Ruby variables

September 24, 2009 at 9:17 pm Leave a comment

Something that you might have to watch out for when working with Ruby is how it works with variables. Ruby variables are only references (pointers) to objects. Therefore, you might experience a subtle behavior that you probably don’t expect. Try this out in your irb:

irb(main):001:0> a = "some text"
=> "some text"
irb(main):002:0> b = a
=> "some text"
irb(main):003:0> a.object_id
=> 23109650
irb(main):004:0> b.object_id
=> 23109650
irb(main):005:0> a.gsub!(/ text/, "thing different")
=> "something different"
irb(main):006:0> b
=> "something different"
irb(main):007:0>

First, we assign a String object “some text”. We could have written it fully as a = String.new(“some text”).

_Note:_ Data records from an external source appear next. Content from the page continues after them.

| crystal | symmetry | case | functional | remark | result |
|---|---|---|---|---|---|
| Fe2Co3Pt | Cmmm | +1.6% biaxial strain in the (100) plane | PBEsol | doubtful | strain energy per atom 7.762 meV atom⁻¹ |
| C4 Si3 Ti1 | #115 | uniaxial [001] strain of +1.2% | MACE-MPA-0 (machine-learned potential) | - | strain energy per atom 0.960 meV atom⁻¹; stress along the uniaxial loading direction (positive for tension) 2.303 GPa |
| GeSi5 | C2/m | +2% uniaxial strain along [010], other dimensions held | Tersoff (force field) | - | strain energy per atom 4.402 meV atom⁻¹; stress along the uniaxial loading direction (positive for tension) 3.417 GPa |
| ordered Ga$_{0.75}$Al$_{0.25}$N | #6 | biaxially strained by -1% in the (001) plane | SevenNet-l3i5 (machine-learned potential) | - | strain energy per atom 2.537 meV atom⁻¹; mean in-plane stress σ$_∥$ (positive = tensile) -3.583 GPa |
| NaCuO | I4/mmm | -1.5% biaxial strain in the (100) plane | SevenNet-l3i5 (machine-learned potential) | - | strain energy per atom 1.580 meV atom⁻¹; mean in-plane stress σ$_∥$ (positive = tensile) -1.106 GPa |
| Mo2N | I41/amd | +2% biaxial strain in the (110) plane | PET-OMat-S (machine-learned potential) | - | strain energy per atom 12.46 meV atom⁻¹; mean in-plane stress σ$_∥$ (positive = tensile) 8.206 GPa |
| As2 Ca1 Pd2 | #139 | biaxially strained by +3% in the (001) plane | SevenNet-l3i5 (machine-learned potential) | - | strain energy per atom 6.757 meV atom⁻¹; mean in-plane stress σ$_∥$ (positive = tensile) 1.775 GPa |
| S2 W1 | #194 | biaxially strained by +3.6% in the (0001) plane | GFN1-xTB (tight binding) | - | strain energy per atom 30.73 meV atom⁻¹; mean in-plane stress σ$_∥$ (positive = tensile) 7.569 GPa |
| SrPbCrNbO6 | F-43m | -2.25% biaxial strain in the (001) plane | PET-OMat-S (machine-learned potential) | - | strain energy per atom 14.29 meV atom⁻¹; mean in-plane stress σ$_∥$ (positive = tensile) -8.257 GPa |
| B2 CoAl | - | uniaxial [111] strain of +4.5% | EAM (force field) | - | strain energy per atom 18.10 meV atom⁻¹; stress along the uniaxial loading direction (positive for tension) 10.92 GPa |
| C | #227 | biaxially strained by -1% in the (001) plane | PBE+D3(BJ) | - | strain energy per atom 4.254 meV atom⁻¹; mean in-plane stress σ$_∥$ (positive = tensile) -12.11 GPa |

Second, we say b = a, and for Ruby this means that b will now point to the same object as a, and you can verify it by running object_id on both variables. But now comes the catch – if you modify a, b will be automatically modified. So, by running gsub! on a, we also modify b.

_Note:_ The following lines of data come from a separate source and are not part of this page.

First-principles data

With r2SCAN+rVV10//rev-vdW-DF2, we obtain for adsorbed HCO on Co/Si-terminated CoSi2(110) (remark: the same calculation in rev-vdW-DF2 missed its lab check) a formation energy referenced to gas-phase CH4, H2O and H2 of 1.39 eV.
Calculations on adsorbed NH2 on the Si-terminated (011) surface of MnP-type RhSi (axis convention b < a < c) with r2SCAN+rVV10//rev-vdW-DF2 (remark: the same calculation in rev-vdW-DF2 missed its lab check) yield a reaction energy of formation from gaseous NH3 and gaseous H2 of -0.99 eV.
With RPBE//rev-vdW-DF2, we obtain for CHCHC adsorbed on Si-terminated Mo3Si(110) (remark: the same calculation in rev-vdW-DF2 missed its lab check) a reaction energy of formation from gaseous CH4 and gaseous H2 of 4.16 eV.
With RPBE//rev-vdW-DF2, we obtain for the CCHCHCCHCHCHCO adsorbate on Rh(211) (remark: the same calculation in rev-vdW-DF2 missed its lab check) a formation energy referenced to gas-phase CH4, H2O and H2 of 10.97 eV.
Calculations on CNC(CH2)NC on CN-precovered Ru(0001) (3.9 CN/nm²) (surface cell area 1.02 nm²) with rev-vdW-DF2 (remark: this method missed its lab check on clean surfaces; the layer rearranges into a higher form than its reference, and a lower one may exist) yield a formation energy referenced to gas-phase CH4, NH3 and H2 of 5.84 eV and an E_ads − E_ads(clean surface), positive if weaker of 0.59 eV.
With RPBE//rev-vdW-DF2, we obtain for adsorbed Hf(NH2)(HI)I3 on Hf/N-terminated HfN(100) (remark: the same calculation in rev-vdW-DF2 missed its lab check; the program warned about an electronic state) a formation energy taking Hf(s), HI(g), NH3(g) and H2(g) as the reference states of -7.00 eV.
Calculations on Cl on O's site in amorphous In-Ga-Zn oxide (In:Ga:Zn = 5:1:6) (at an O site originally bonded to Ga at 1.87 Å, Zn at 2.02 Å, Zn at 2.10 Å, Zn at 2.14 Å, Fermi level at the conduction band minimum, against ½Cl2 and ½O2) with HSE06 (relaxed in HSE06) (remark: a learned potential made the glass; not checked against measurements; one site in one model; may include the glass's own relaxation) yield a defect formation energy E^f[X^q] for q = +1 of 1.10 eV and a defect formation energy E^f[X^q] for q = -1 of 2.74 eV.
With optB88-vdW//rev-vdW-DF2, we obtain for SiCl adsorbate on IrSi(011) with Si termination, indexed with axes b < a < c (remark: the same calculation in rev-vdW-DF2 missed its lab check) a formation energy referenced to gas-phase SiH4, HCl and H2 of -1.80 eV.
With RPBE//rev-vdW-DF2, we obtain for the ZnCl adsorbate on Mo(110) (remark: the same calculation in rev-vdW-DF2 missed its lab check; some starts fell apart, so it may be short-lived) an E_f [reference phases: Zn(s), HCl(g), H2(g)] of -1.50 eV.
With HSE06, we obtain for the chlorine-on-oxygen substitutional defect in amorphous indium-gallium-zinc oxide (In:Ga:Zn molar ratio of 5:1:3) (EF at CBM, vs. ½Cl2 and ½O2, original O-site coordination: 1 Zn (1.99 Å) + 2 In (2.05, 2.09 Å)) (remark: a learned potential made the glass; not checked against measurements; one site in one model) a defect formation energy E^f[X^q] for q = +1 of 0.99 eV.
With optB88-vdW//rev-vdW-DF2, we obtain for adsorbed CHOH on Co/Si-terminated CoSi(100) (remark: the same calculation in rev-vdW-DF2 missed its lab check) a formation energy referenced to gas-phase CH4, H2O and H2 of 1.42 eV.
With RPBE//rev-vdW-DF2, we obtain for Cp adsorbed on Si-terminated ZrSi2(021) (axes c < a < b) (remark: the same calculation in rev-vdW-DF2 missed its lab check) a reaction energy of formation from gaseous CH4 and gaseous H2 of 6.56 eV.
With RPBE, we obtain for the Al vacancy on fcc Al(110) (ideal cut) (remark: not checked against measurements; this ideal face wouldn't be stable in equilibrium) an energy of formation relative to the bulk of 0.04 eV.
Calculations on oxygen vacancy in amorphous In–Zn–O (In:Zn = 1:3) (average over sites, Fermi energy at the conduction band bottom, with respect to ½O2) with DD-PBE0 (remark: a learned potential made the glass; not checked against measurements) yield a defect formation energy E^f[X^q] for q = +2 of 3.47 eV.
Calculations on an N vacancy near the interface of Si3N4 on Si(001) (3.3 Å into the amorphous Si3N4 from interface 2, at a site bonded to 3 Si, Fermi level at the VBM of Si, against N2 molecules) with HSE06 (remark: one site in one model; not checked against measurements) yield an E^f (q = 0) of 3.96 eV and an E^f (q = -1) of 3.96 eV.
Calculations on Mo/N-terminated β-Mo2N(001) with adsorbed Mo(NH2)(HI)I2 with r2SCAN+rVV10//rev-vdW-DF2 (remark: the same calculation in rev-vdW-DF2 missed its lab check; close to its periodic image, so may depend on the cell's size; some starts fell apart, so it may be short-lived) yield a formation energy taking Mo(s), HI(g), NH3(g) and H2(g) as the reference states of -5.54 eV.
Calculations on interstitial O near the interface of amorphous HfO2 on amorphous InGaZnO4 (0.5 Å into the amorphous HfO2 from interface 1, bonded to 1 O + 1 Zn at charge +2, bonded to 1 Hf + 1 In + 1 Zn at charge -2, Fermi level at the VBM of amorphous InGaZnO4, against O2 molecules) with r2SCAN (remark: one site in one model; includes a wider rearrangement of the stack; the defect moves or rebonds away from this site; not converged with the cell's size; its depth differs with its charge; not checked against measurements) yield an E^f (q = -2) of 2.52 eV.
With r2SCAN, we obtain for N on O's site in amorphous In-Zn oxide (In:Zn = 1:5) (at an O site originally bonded to Zn at 1.94 Å, Zn at 1.94 Å, Zn at 2.03 Å, Zn at 2.14 Å, Fermi level at the conduction band minimum, against ½N2 and ½O2) (remark: a learned potential made the glass; not checked against measurements, and a related check on crystals missed; one site in one model) a defect formation energy E^f[X^q] for q = +1 of 5.46 eV.
With HSE06, we obtain for F on O's site in amorphous In-Ga-Zn oxide (In:Ga:Zn = 2:1:3) (at an O site originally bonded to In at 2.10 Å, In at 2.10 Å, Zn at 2.17 Å, In at 2.26 Å, Fermi level at the conduction band minimum, against ½F2 and ½O2) (remark: a learned potential made the glass; not checked against measurements; one site in one model; in a larger cell the conduction band may take its electrons) a defect formation energy E^f[X^q] for q = -1 of 1.24 eV.
With optB86b-vdW on r2SCAN geometries, we obtain for a neutral missing silicon atom (v_Si) in WSi2 (I4/mmm, tetragonal) (remark: not checked against measurements; may not be converged with the cell's size) a formation energy with μ_Si = E_bulk(Si) of 1.94 eV.
Calculations on interstitial hydrogen near the interface between amorphous SiO2 and amorphous InGaZnO4 in model 2 (1.5 Å into the amorphous SiO2 from interface 1, bonded to 1 O at charge +1, bonded to 1 O at charge -1, Fermi level at the VBM of amorphous InGaZnO4, against H2 molecules) with HSE06 (remark: one site in one model; includes a wider rearrangement of the stack; the H stays a proton, with its electrons on the stack's own atoms; not checked against measurements) yield an E^f (q = -1) of 3.56 eV.
With HISS, we obtain for vacant N site near the boundary between SiO2 and GaN(1-100) (3.4 Å into the GaN from interface 2, at a site bonded to 4 Ga, Fermi level at the VBM of GaN, against N2 molecules) (remark: one site in one model; not checked against measurements) an E^f (q = +3) of -0.71 eV, an E^f (q = +2) of 0.26 eV, an E^f (q = +1) of 1.13 eV, an E^f (q = 0) of 4.59 eV and an E^f (q = -1) of 8.18 eV.
With rev-vdW-DF2, we obtain for atomic P adsorbed on Al-terminated RuAl(100) (remark: this method missed its lab check) a reaction energy of formation from gaseous PH3 and gaseous H2 of -1.32 eV.
With HSE06, we obtain for interstitial O2 in an amorphous In–Ga–Zn oxide with atomic ratio In:Ga:Zn = 3:1:2 (site next to a void, relaxing at q = 0 to triplet O2 with no O–metal bonds, Fermi level at the CBM, referenced to gas-phase O2) (remark: a learned potential made the glass; not checked against measurements, and a related check on crystals missed; without dispersion; one site in one model; includes a lasting rearrangement of the glass) a defect formation energy E^f[X^q] for q = -1 of 0.51 eV and a defect formation energy E^f[X^q] for q = -2 of 0.26 eV.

However, if you assign a new value to one of those linked variables, the link breaks down, as now one of the variables points to another object. So, if you type a = “some new text”, b will not change, and actually a and b will now point to 2 different objects.

If you want to create a copy of an object and point a variable to it, instead of b = a, you could have cloned the object: b = a.clone.